Foreclosure Versus Bankruptcy

It is impossible to turn on the news these days and not hear about the financial meltdowns of corporations, large companies and individuals. It is distressing to hear of the housing bust and of people losing their homes to foreclosure. Foreclosures occur for a variety of reasons, the most common being because of loss of employment, death, separation or divorce. We are also learning that many foreclosures are occurring because of very poor lending practices on the parts of the banks; however we won’t go into the politics of that here.

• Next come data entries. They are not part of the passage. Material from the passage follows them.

* Er2Ba3P4S16 (space group Pbcn), on the r2SCAN structure: HSE06 (remark: 4f levels left out) calculated minimum direct band gap 3.43 eV
* Nb2CaO6 (space group Pbcn): PBE calculated minimum direct band gap 3.83 eV
* ZnBaF4 (space group Cmc2_1): PBE0 calculated minimum direct band gap 7.91 eV
* Rb4Ge(P2Se6)2 (space group Pca21), on the r2SCAN+rVV10 structure: PBEsol-1/2 calculated minimum direct band gap 1.71 eV
* CsSbS2 (space group P21/c), on the r2SCAN+rVV10 structure: G0W0@r²SCAN calculated minimum direct band gap 3.31 eV
* cubic Mg2Ge: r²SCAN0 calculated minimum direct band gap 2.68 eV [expt.: smallest direct gap = 1.6 eV (fluorite, Γ15 to Γ1 transition, from optical spectra)]
* Nb2CuTl3Se12 (space group P2_1/c): optB88-vdW calculated minimum direct band gap 0.96 eV
* C (space group Fd-3m): HSE06 calculated minimum direct band gap 7.04 eV [expt.: smallest direct gap = 7.06 eV (extrapolated to 0 K, by spectroscopic ellipsometry, on type IIa diamond, or 7.14 eV by another analysis of the spectra)]
* AlScO3 perovskite (space group Pnma): r²SCAN0 calculated minimum direct band gap 7.97 eV
* ZnCaOS (space group P6_3mc), on the r2SCAN structure: an optimally tuned hybrid with spin-orbit coupling calculated minimum direct band gap 4.92 eV [expt.: band gap = 3.7 eV (hexagonal)]
* marcasite-type RuAs2 (space group Pnnm): BEEF-vdW calculated minimum direct band gap 0.78 eV
* CaF2 (space group Fm-3m): HSE06+D3 calculated minimum direct band gap 9.80 eV [expt.: smallest direct gap = 12.1 eV (far-UV reflectance)]
* NaSb (space group P2_1/c), on the r2SCAN+rVV10 structure: DD-r²SCANH with spin-orbit coupling calculated minimum direct band gap 1.22 eV [expt.: band gap = 0.8 eV (monoclinic, approximate)]
* rock-salt CsF (space group Fm-3m): HSE06+D3 calculated minimum direct band gap 7.49 eV
* α-GeSe, on the r2SCAN+rVV10 structure: QSGW calculated minimum direct band gap 1.73 eV [expt.: smallest direct gap = 1.21 eV (orthorhombic layered, 300 K, photoreflectance)]
* γ-Si3N4 (space group Fd-3m), on the r2SCAN structure: HISS calculated minimum direct band gap 5.58 eV [expt.: band gap = 5.05 eV]
* orthorhombic perovskite HfSrO3 (space group Pnma), on the r2SCAN structure: QSGW calculated minimum direct band gap 7.97 eV [expt.: HfSrO3 (Pnma): band gap = 6.1 eV (film, spectroscopic ellipsometry)]
* SrO2 (space group I4/mmm): vdW-DF3-opt2 calculated minimum direct band gap 2.97 eV
* beta-RuP4, on the r2SCAN structure: CAM-B3LYP calculated minimum direct band gap 4.91 eV [expt.: band gap = 0.64 eV (h, triclinic, powder, 400 to 550 K, thermal gap, twice the resistivity activation energy, resistivity vs temperature)]
* Dy2S3 (space group Pnma), on the r2SCAN structure: B3LYP (remark: 4f levels left out) calculated minimum direct band gap 2.01 eV [expt.: band gap = 1.77 eV (orthorhombic)]
* A-type Pr2O3 (space group P-3m1), on the r2SCAN structure: HLE17 (remark: 4f levels left out) calculated minimum direct band gap 4.95 eV
* LiGaSe2 (space group Pna21), on the r2SCAN structure: HSE06 with spin-orbit coupling calculated minimum direct band gap 3.09 eV [expt.: band gap = 3.3 eV (powder, diffuse reflectance)]
* PdI2O6 (space group Pbca), on the r2SCAN+rVV10 structure: GLLB-SC calculated minimum direct band gap 2.46 eV
* ZnWO4 (space group P2/c), on the r2SCAN structure: DD-r²SCANH with spin-orbit coupling calculated minimum direct band gap 5.07 eV
* rock-salt BaO (space group Fm-3m), on the r2SCAN structure: an optimally tuned hybrid with spin-orbit coupling calculated minimum direct band gap 3.97 eV [expt.: smallest direct gap = 3.98 eV (NaCl type, single crystal, 2 K, direct gap at X point)]
* ZnEr2BaO5 (space group Pnma): B3LYP (remark: 4f levels left out) calculated minimum direct band gap 5.09 eV
* cubic CaTiO3 (space group Pm-3m): PBE0 calculated minimum direct band gap 4.66 eV [expt.: CaTiO3 (orthorhombic perovskite, Pnma): smallest direct gap = 3.5 eV (Gamma-Gamma, approximate)]
* cubic spinel In2CdO4: RPBE calculated minimum direct band gap 0.98 eV
* CsOH (space group Cmc2_1): HSE06+D3 calculated minimum direct band gap 5.62 eV
* strontianite (SrCO3): revPBE calculated minimum direct band gap 4.60 eV
* β-CdTeO3, on the r2SCAN structure: PBE0 calculated minimum direct band gap 4.65 eV
* orthorhombic GeS, on the r2SCAN+rVV10 structure: G0W0@r²SCAN calculated minimum direct band gap 1.86 eV [expt.: smallest direct gap = 1.7 eV (single crystal, 20 K, photoreflectance)]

Crystal, Space group, System, Method, Remark, Result
Sc2Pd4ZnIn, R-3m, -, WC, -, DOS near EF (about ±0.4 eV) 0.541 states/eV per atom
Hf2ZrRhAu2Al3, Amm2, "neutral H in an interstitial position (H_i), 36-atom cell", PBEsol, -, DOS near EF (about ±0.4 eV) 0.504 states/eV per atom
La6YSe8, I4/mmm, "neutral Y-on-La antisite defect (Y_La), 30-atom cell", vdW-DF, -, DOS near EF (about ±0.4 eV) 0.548 states/eV per atom
Nb12AlSi5C6, P-62m, -, r²SCAN, "doubtful: the average over energy may be far from the value at the Fermi level itself, and can even change the other way", DOS near EF (about ±0.4 eV) 0.361 states/eV per atom
Al2C, P63/mmc, "neutral Al-on-C antisite, 54-atom cell", HSE06, -, DOS near EF (about ±0.4 eV) 0.126 states/eV per atom
Mg3LaAl8, P3, "neutral Mg-on-Al antisite defect (Mg_Al) (site 2 of 4), 36-atom cell", OFR2, -, DOS near EF (about ±0.4 eV) 0.436 states/eV per atom
ScTe, P63/mmc, -, r2SCAN+SOC, -, DOS near EF (about ±0.4 eV) 0.655 states/eV per atom
Zr2AuAl2, C2/m, -, HSE06, -, DOS near EF (about ±0.4 eV) 0.427 states/eV per atom
alpha-Sn, Fd-3m, "Fe substituting for Sn, 3.12% Fe", BLYP, -, DOS near EF (about ±0.4 eV) 0.343 states/eV per atom; largest on-site spin moment 3.052 μ_B
Ti2WIn, P4/mmm, "neutral Ti-site vacancy (V_Ti), 32-atom cell", HSE06, -, DOS near EF (about ±0.4 eV) 0.463 states/eV per atom
VNi6Si, P4/mmm, "Pt substituting for Ni (Pt_Ni) (next to 8 Ni and 4 Si), 16.7% Pt", r2SCAN+rVV10, "doubtful: the average over energy may be far from the value at the Fermi level itself, and can even change the other way", DOS near EF (about ±0.4 eV) 0.820 states/eV per atom
β-Cr2N, -, "In substituting for Cr (In_Cr), 1 in 18", vdW-DF-cx, -, DOS near EF (about ±0.4 eV) 1.024 states/eV per atom
Ni2AuSe3, P-3m1, "Ag substituting for Au (Ag_Au), 1 in 6", r²SCAN, -, DOS near EF (about ±0.4 eV) 0.330 states/eV per atom
NbSe4, C2/c, "Ta substituting for Nb (Ta_Nb), 1 in 6", HSE06, "doubtful: the cells may differ in a second way, such as a distortion that only some of them made, so their differences needn't come from the stated change", DOS near EF (about ±0.4 eV) 0.131 states/eV per atom
Y2VIr3, R-3m, "neutral Y-on-Ir antisite defect (Y_Ir), 24-atom cell", HSE06, -, DOS near EF (about ±0.4 eV) 0.453 states/eV per atom
cubic BaFeO3, Pm-3m, "V substituting for Fe, 1 in 7", HSE06, -, DOS near EF (about ±0.4 eV) 0.080 states/eV per atom; spin polarisation of the electronic states near the Fermi level 97.63 %; total spin magnetic moment of the cell 25 μ_B; largest on-site spin moment 3.778 μ_B
HfTa3C2, P6_3/mmc, "neutral O in an interstitial position (O_i), 48-atom cell", r²SCAN, -, DOS near EF (about ±0.4 eV) 0.502 states/eV per atom
Cu4Zn3, I4/mmm, "neutral Cu-site vacancy (V_Cu) (next to 8 Cu and 6 Zn), 35-atom cell", r²SCAN, -, DOS near EF (about ±0.4 eV) 0.271 states/eV per atom
Au7Cu2, P-62m, "Li substituting for Au (Li_Au) (12-fold site), 1 in 21", BEEF-vdW, doubtful, DOS near EF (about ±0.4 eV) 0.302 states/eV per atom
PtAl8, I4/mmm, "Ni substituting for Pt, 1 in 8", PBEsol, -, DOS near EF (about ±0.4 eV) 0.392 states/eV per atom
ScCoTiSi2, C2/m, "neutral Si-site vacancy (V_Si) (3-fold site), 30-atom cell", PBEsol, -, DOS near EF (about ±0.4 eV) 0.733 states/eV per atom
1T-SiTe2, P-3m1, "Pd substituting for Si, 1 in 9", r²SCAN, -, DOS near EF (about ±0.4 eV) 0.317 states/eV per atom
Hf3Zr3GaSb2, P-62m, -, LDA (VWN), -, DOS near EF (about ±0.4 eV) 0.430 states/eV per atom
IrCu2, P-3m1, "Pd substituting for Cu (Pd_Cu), 1 in 18", r²SCAN, -, DOS near EF (about ±0.4 eV) 0.682 states/eV per atom
Zr5TiC6, P-1, "F substituting for C (F_C) (next to 6 Zr), 1 in 18", HSE06, -, DOS near EF (about ±0.4 eV) 0.137 states/eV per atom
Sc3In2Al, P4/mmm, "Ge substituting for In, 1 in 8", rev-vdW-DF2, -, DOS near EF (about ±0.4 eV) 0.851 states/eV per atom
ordered Zr0.5Ti0.5Zn2, F-43m, "neutral Ti-on-Zr antisite defect (Ti_Zr), 24-atom cell", AM05, -, DOS near EF (about ±0.4 eV) 0.817 states/eV per atom; spin polarisation of the electronic states near the Fermi level -13.08 %; total spin magnetic moment of the cell 7.378 μ_B; largest on-site spin moment 1.115 μ_B
Pt3B, P222_1, "neutral H in an interstitial position (H_i), 32-atom cell", r2SCAN+SOC, -, DOS near EF (about ±0.4 eV) 0.427 states/eV per atom
Zr2PdGa, P4/mmm, "Al substituting for Ga (Al_Ga), 25% Al", HSE06, -, DOS near EF (about ±0.4 eV) 0.614 states/eV per atom
Cu3P, P6_3cm, -, LDA, -, DOS near EF (about ±0.4 eV) 0.145 states/eV per atom
CuIn2, I4_1/acd, "neutral Cu-on-In antisite defect (Cu_In) (10-fold site), 24-atom cell", HSE06, -, DOS near EF (about ±0.4 eV) 0.268 states/eV per atom
Mn3FeSi4, R3, -, r²SCAN, -, DOS near EF (about ±0.4 eV) 0.415 states/eV per atom; spin polarisation of the electronic states near the Fermi level -43.95 %; largest on-site spin moment 2.177 μ_B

So what is foreclosure exactly? It is the final step a lender will take against a borrower who cannot pay their debt. The lender will try to collect all or part of a previously uncollected debt against the real estate. Each state has it’s own foreclosure process but typically begins when a lender files a notice of default or lis pendens against the property owner. All interested parties are now officially alerted to the pending foreclosure action. Clearly you do not want to get to this point. The most important advice for anyone facing foreclosure is to not avoid phone calls or certified letters. Rather, it is very important that you contact your lender as soon as possible. It may be possible to negotiate or re-structure the terms of your loan to make your payments more affordable.

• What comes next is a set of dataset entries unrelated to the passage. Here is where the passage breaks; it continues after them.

Simulation summary

With DFT-HSE06, we obtain for Si dangling bond with mixed Ge/O/Si backbonding near the interface of a HfO<sub>2</sub>/SiO<sub>2</sub> stack on Si<sub>0.5</sub>Ge<sub>0.5</sub>(001) pseudomorphic to Si (0.4 Å into the Si0.5Ge0.5 from interface 4, the lower (001) face of Si0.5Ge0.5 against SiO2, total charge 0, reaction: Si• + H2 → Si-H + H) (remark: one path at one site in one model; the released atom ends up bonded, not free; this method missed its lab check) an E<sub>IS</sub> − E(DB⁰) − E(H<sub>2</sub>, gas) of -0.11 eV, an apparent activation energy relative to the separated neutral dangling bond and gas-phase H<sub>2</sub> of 0.89 eV and a reaction energy ΔE<sub>r</sub> with non-interacting reactants and non-interacting products of 0.89 eV.
Calculations on an N dangling bond (backed by two Si) near the interface of Si3N4 on the polar faces of GaN (5.2 Å into the amorphous Si3N4 from interface 1, the Ga face, (0001), of GaN against Si3N4, total charge 0, reaction: N• + H2 → N-H + H) with HISS (remark: one path at one site in one model; not checked against measurements) yield an E<sub>IS</sub> − E(DB⁰) − E(H<sub>2</sub>, gas) of 0.41 eV, an apparent activation energy relative to the separated neutral dangling bond and gas-phase H<sub>2</sub> of 1.16 eV, a formation energy of the final state from the neutral dangling bond and gas-phase H<sub>2</sub> of 0.20 eV and a reaction energy ΔE<sub>r</sub> with non-interacting reactants and non-interacting products of 0.03 eV.
Calculations on an N dangling bond bonded to three Ga in the HfO<sub>2</sub>/GaN(0001) interfacial region (1.1 Å into the GaN from interface 2, the N face, (000-1), of GaN against HfO2, total charge 0, reaction: N• + H2 → N-H + H) with r2SCAN+rVV10 (remark: one path at one site in one model; the start is hardly a minimum; the released atom ends up bonded, not free; not checked against measurements) yield an E<sub>IS</sub> − E(DB⁰) − E(H<sub>2</sub>, gas) of 0.57 eV.
Calculations on a •Si≡C_3 centre near the polar-face 4H-SiC/SiO<sub>2</sub> interface (0.8 Å into the 4H-SiC from interface 1, the Si face, (0001), of 4H-SiC against SiO2, total charge 0, reaction: Si• + H2 → Si-H + H) with LC-ωPBE (remark: one path at one site in one model; the released atom ends up bonded, not free; the same calculation in HSE06 missed its lab check) yield an E<sub>IS</sub> − E(DB⁰) − E(H<sub>2</sub>, gas) of 0.11 eV, an apparent activation energy relative to the separated neutral dangling bond and gas-phase H<sub>2</sub> of 1.18 eV, a formation energy of the final state from the neutral dangling bond and gas-phase H<sub>2</sub> of -1.30 eV and a reaction energy ΔE<sub>r</sub> with non-interacting reactants and non-interacting products of 0.81 eV.
With DFT-HSE06, we obtain for a Si dangling bond back-bonded to three O atoms near the Si(001)/SiO<sub>2</sub> interface, model 4 (3.8 Å into the amorphous SiO2 from interface 1, total charge 0, reaction: Si• + H2 → Si-H + H) (remark: one path at one site in one model; this method missed its lab check) an E<sub>IS</sub> − E(DB⁰) − E(H<sub>2</sub>, gas) of 0.15 eV, an apparent activation energy relative to the separated neutral dangling bond and gas-phase H<sub>2</sub> of 0.56 eV, a formation energy of the final state from the neutral dangling bond and gas-phase H<sub>2</sub> of 0.40 eV and a reaction energy ΔE<sub>r</sub> with non-interacting reactants and non-interacting products of 0.26 eV.
With r2SCAN+rVV10, we obtain for a threefold-coordinated Ga atom with one dangling bond and three As neighbours, near the interface between HfO<sub>2</sub> and GaAs(110) (1.0 Å into the GaAs from interface 2, the lower (110) face of GaAs against HfO2, total charge 0, reaction: Ga• + H2 → Ga-H + H) (remark: one path at one site in one model; the released atom ends up bonded, not free; not checked against measurements) an E<sub>IS</sub> − E(DB⁰) − E(H<sub>2</sub>, gas) of 0.19 eV, an apparent activation energy relative to the separated neutral dangling bond and gas-phase H<sub>2</sub> of 0.72 eV, a formation energy of the final state from the neutral dangling bond and gas-phase H<sub>2</sub> of 0.16 eV and a reaction energy ΔE<sub>r</sub> with non-interacting reactants and non-interacting products of 1.54 eV.
With LC-ωPBE, we obtain for a C dangling bond (backed by three C) near the interface of SiO2 on diamond(111) (0.7 Å into the diamond from interface 1, total charge 0, reaction: C• + H2 → C-H + H) (remark: one path at one site in one model; not checked against measurements) an E<sub>IS</sub> − E(DB⁰) − E(H<sub>2</sub>, gas) of 0.08 eV, an apparent activation energy relative to the separated neutral dangling bond and gas-phase H<sub>2</sub> of 0.74 eV, a formation energy of the final state from the neutral dangling bond and gas-phase H<sub>2</sub> of 0.00 eV and a reaction energy ΔE<sub>r</sub> with non-interacting reactants and non-interacting products of -0.05 eV.
Calculations on a Si dangling bond (backed by three C) near the interface of Al2O3 on 4H-SiC(0001) (0.8 Å into the 4H-SiC from interface 1, the Si face, (0001), of 4H-SiC against Al2O3, total charge 0, reaction: Si• + H2 → Si-H + H) with DFT-r2SCAN (remark: one path at one site in one model; the same calculation in HSE06 missed its lab check) yield an E<sub>IS</sub> − E(DB⁰) − E(H<sub>2</sub>, gas) of 0.17 eV, an apparent activation energy relative to the separated neutral dangling bond and gas-phase H<sub>2</sub> of 0.70 eV, a formation energy of the final state from the neutral dangling bond and gas-phase H<sub>2</sub> of 0.61 eV and a reaction energy ΔE<sub>r</sub> with non-interacting reactants and non-interacting products of 0.74 eV.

If you do not contact your lender or if the lender is not amenable to your proposals the next step for the bank will be to set the date of the foreclosure sale if you the borrower is not able to satisfy the bank demands within a specified period of time. The sale is actually an auction where the lender sets the price that is will be sold for. If the price is not met the bank will then take ownership of the property. If this occurs the property is then termed REO, or Real Estate Owned. Banks really don’t want to own your real estate and the borrower has the right to either satisfy the loan or sell the property right up until the auction. Keep in mind though, that if you are able to sell the property prior to, or even during auction, that proceeds from the sale will go towards satisfying the debt. You really need to find the funds to speak to a good property attorney about your options and rights.

In some states there is a statutory redemption period. What this means is that statutory redemption allows the mortgagor (the homeowner) to regain ownership of the property after foreclosure sale. About half of the states have statutory redemption laws. Generally, these laws give anywhere from six months to a year for the mortgagor to redeem the mortgage by:

  • Payment of the foreclosure sale price, and
  • A statutory rate of interest to the sale purchaser.

Junior lien holders also have a right to redeem under statutory redemption laws (in order of their priority) though not until after the period for the mortgagor to redeem runs out. As a rule, the mortgagor can retain possession of their property during this statutory redemption period.